Troubleshooting Race Conditions in Inventory Management with Azure Event Grid and Service Bus

Jun 8th, 20243 minutes

I recently encountered a bug with an inventory management codebase that utilizes several Azure services, and I wanted to share my experience. The system's primary function is to manage raw and packaging material quantities—raw materials being biomaterials and packaging being self-explanatory. The system also performs other actions, such as calculating average costs, but that is beyond the scope of this article.

The Problem

The bug was related to a microservice architecture decision to sync the total quantity of a material between two databases. Unfortunately, one of these databases was intermittently getting out of sync, causing cascading issues across the application.

The solution to this problem is simple but requires understanding the technologies used. To achieve this syncing behavior, we have been using three different services: Azure Event Grid, Azure Service Bus, and Azure Functions.

After learning about these technologies in more depth, I found that the issue was with Azure Event Grid. To better explain the cause, I'll describe what each of these technologies does and what they are used for.

The Tech

Azure Functions are serverless functions that can perform some work and then shut down when they are no longer needed. An important point is that more instances of these functions fire up when they are needed (this fact is important).

Azure Event Grid is a technology designed to perform actions when events occur. These actions could be to trigger an Azure Function that sends off an email or triggers a file upload, etc. In Azure, these actions are described as subscriptions to events.
------------------------------
* **EXERCISE REQUIREMENTS**: List the three services that, according to the text on the inventory management bug, have been used to achieve the syncing behavior.

* **DATA UNDER STUDY**:
------------------------------
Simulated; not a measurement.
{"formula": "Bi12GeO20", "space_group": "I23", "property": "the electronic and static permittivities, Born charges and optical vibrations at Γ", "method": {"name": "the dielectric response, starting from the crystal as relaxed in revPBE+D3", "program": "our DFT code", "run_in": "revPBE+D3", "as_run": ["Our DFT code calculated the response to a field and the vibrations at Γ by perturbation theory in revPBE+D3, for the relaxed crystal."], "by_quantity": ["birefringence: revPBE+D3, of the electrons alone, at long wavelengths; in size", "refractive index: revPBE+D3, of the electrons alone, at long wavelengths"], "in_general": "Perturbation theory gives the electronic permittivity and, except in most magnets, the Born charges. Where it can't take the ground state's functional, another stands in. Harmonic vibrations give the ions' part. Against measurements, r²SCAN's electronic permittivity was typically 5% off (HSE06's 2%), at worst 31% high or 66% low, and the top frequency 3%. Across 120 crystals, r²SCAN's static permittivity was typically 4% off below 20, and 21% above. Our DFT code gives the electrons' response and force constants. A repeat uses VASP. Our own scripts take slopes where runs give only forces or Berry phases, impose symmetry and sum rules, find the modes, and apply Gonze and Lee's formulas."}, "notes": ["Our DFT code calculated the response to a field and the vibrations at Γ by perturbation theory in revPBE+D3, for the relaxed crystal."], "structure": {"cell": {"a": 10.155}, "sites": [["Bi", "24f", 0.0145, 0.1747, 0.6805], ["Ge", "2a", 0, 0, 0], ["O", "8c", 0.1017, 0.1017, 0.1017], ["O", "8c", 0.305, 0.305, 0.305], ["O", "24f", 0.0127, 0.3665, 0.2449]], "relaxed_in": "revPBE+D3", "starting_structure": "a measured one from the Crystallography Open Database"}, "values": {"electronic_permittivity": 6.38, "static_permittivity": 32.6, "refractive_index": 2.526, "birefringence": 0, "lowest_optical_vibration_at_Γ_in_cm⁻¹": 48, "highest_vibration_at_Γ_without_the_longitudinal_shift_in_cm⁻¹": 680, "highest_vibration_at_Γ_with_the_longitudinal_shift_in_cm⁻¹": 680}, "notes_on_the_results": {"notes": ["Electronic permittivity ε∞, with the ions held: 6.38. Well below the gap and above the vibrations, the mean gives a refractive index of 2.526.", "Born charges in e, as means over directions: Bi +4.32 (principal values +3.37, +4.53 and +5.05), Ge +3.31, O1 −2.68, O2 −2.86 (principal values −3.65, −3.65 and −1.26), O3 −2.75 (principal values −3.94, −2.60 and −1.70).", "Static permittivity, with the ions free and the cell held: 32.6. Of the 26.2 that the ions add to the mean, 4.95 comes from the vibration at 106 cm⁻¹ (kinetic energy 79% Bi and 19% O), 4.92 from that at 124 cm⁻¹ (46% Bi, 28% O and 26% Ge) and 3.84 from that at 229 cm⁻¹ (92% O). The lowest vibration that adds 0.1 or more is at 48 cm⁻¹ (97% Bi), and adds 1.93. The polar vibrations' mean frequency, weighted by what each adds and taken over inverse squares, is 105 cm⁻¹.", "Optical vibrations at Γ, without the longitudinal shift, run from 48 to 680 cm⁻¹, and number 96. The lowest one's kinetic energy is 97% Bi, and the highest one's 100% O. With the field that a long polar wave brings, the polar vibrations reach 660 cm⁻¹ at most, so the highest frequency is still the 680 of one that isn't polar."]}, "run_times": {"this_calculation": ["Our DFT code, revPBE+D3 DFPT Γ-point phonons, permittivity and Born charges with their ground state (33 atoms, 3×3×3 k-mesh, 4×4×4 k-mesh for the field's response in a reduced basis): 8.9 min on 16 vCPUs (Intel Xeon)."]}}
------------------------------
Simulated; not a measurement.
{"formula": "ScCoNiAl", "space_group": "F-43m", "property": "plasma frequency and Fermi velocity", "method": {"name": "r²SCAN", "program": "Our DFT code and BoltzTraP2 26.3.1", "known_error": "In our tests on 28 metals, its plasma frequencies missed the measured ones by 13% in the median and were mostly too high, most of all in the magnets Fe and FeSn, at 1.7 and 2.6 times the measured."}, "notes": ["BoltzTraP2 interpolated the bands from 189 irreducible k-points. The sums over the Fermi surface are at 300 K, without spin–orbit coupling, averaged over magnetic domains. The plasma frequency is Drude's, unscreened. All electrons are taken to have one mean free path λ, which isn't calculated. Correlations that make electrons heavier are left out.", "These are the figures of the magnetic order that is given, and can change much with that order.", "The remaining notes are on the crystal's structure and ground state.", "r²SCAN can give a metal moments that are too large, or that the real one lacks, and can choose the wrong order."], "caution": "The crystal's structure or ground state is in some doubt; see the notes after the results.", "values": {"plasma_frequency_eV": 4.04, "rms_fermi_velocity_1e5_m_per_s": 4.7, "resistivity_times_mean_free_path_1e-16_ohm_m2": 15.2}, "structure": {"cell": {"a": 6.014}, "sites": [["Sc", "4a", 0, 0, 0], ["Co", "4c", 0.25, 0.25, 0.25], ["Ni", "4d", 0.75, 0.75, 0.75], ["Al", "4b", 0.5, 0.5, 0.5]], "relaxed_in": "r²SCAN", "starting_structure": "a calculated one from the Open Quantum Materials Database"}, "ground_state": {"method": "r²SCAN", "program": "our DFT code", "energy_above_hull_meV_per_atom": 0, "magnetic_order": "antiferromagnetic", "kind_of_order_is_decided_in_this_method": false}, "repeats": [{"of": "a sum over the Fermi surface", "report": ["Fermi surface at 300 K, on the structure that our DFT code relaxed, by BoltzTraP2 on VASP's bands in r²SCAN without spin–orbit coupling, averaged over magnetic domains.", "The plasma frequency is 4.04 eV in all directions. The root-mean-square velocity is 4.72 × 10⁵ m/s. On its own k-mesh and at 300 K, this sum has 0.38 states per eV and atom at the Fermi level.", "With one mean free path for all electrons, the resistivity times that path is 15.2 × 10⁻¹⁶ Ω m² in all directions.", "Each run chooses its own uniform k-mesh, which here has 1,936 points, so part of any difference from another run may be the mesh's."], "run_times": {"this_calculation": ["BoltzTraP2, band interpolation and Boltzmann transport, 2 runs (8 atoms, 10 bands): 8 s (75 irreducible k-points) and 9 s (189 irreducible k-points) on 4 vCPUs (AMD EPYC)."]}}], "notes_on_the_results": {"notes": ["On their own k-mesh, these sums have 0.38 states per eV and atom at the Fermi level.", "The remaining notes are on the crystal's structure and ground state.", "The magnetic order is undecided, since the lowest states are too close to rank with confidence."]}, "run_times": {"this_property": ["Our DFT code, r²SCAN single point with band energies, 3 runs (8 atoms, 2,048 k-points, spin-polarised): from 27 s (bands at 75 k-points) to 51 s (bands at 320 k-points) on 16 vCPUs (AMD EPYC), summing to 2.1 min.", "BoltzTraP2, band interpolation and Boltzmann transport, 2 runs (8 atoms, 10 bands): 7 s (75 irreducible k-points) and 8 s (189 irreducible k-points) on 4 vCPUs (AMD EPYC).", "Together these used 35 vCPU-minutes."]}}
------------------------------
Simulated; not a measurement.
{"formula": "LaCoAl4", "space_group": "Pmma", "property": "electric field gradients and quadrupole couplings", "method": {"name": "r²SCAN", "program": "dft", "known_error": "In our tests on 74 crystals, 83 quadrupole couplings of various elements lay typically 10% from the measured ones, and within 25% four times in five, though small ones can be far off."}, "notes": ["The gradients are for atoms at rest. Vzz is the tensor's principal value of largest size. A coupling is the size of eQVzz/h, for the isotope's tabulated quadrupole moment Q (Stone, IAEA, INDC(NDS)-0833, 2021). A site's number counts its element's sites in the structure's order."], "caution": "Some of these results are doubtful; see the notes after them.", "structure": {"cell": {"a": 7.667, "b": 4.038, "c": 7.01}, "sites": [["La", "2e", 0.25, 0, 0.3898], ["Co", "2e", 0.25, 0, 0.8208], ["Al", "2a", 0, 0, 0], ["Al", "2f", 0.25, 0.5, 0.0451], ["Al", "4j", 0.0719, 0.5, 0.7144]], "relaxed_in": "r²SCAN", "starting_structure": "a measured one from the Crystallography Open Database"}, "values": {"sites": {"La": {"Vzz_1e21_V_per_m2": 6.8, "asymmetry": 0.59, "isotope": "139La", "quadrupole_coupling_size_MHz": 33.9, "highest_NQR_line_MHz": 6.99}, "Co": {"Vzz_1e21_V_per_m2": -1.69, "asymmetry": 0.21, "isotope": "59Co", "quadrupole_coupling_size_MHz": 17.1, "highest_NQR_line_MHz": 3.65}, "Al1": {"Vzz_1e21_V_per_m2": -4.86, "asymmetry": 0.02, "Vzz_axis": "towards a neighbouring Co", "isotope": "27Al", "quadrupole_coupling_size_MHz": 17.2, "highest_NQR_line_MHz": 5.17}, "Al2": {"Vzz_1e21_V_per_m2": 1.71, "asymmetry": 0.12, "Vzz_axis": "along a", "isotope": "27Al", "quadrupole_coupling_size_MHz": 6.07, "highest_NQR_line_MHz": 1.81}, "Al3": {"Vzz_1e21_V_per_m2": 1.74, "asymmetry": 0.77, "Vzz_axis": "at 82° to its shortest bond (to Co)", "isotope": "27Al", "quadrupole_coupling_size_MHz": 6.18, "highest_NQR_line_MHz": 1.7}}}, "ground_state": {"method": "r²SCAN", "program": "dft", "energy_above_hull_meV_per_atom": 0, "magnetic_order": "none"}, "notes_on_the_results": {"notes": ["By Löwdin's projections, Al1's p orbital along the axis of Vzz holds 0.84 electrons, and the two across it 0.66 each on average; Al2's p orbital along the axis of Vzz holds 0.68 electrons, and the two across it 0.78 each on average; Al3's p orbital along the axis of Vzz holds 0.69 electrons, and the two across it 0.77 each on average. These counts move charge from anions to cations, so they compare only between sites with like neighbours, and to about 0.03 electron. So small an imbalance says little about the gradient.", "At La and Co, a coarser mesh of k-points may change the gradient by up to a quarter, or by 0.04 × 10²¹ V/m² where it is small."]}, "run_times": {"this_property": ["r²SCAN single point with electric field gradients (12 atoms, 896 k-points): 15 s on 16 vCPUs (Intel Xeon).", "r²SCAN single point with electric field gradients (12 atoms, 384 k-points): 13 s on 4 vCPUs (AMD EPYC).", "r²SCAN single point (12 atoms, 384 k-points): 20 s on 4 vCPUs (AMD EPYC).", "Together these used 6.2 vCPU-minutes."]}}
------------------------------
* **OUTPUT FOR THIS EXERCISE**: Azure Event Grid, Azure Service Bus, and Azure Functions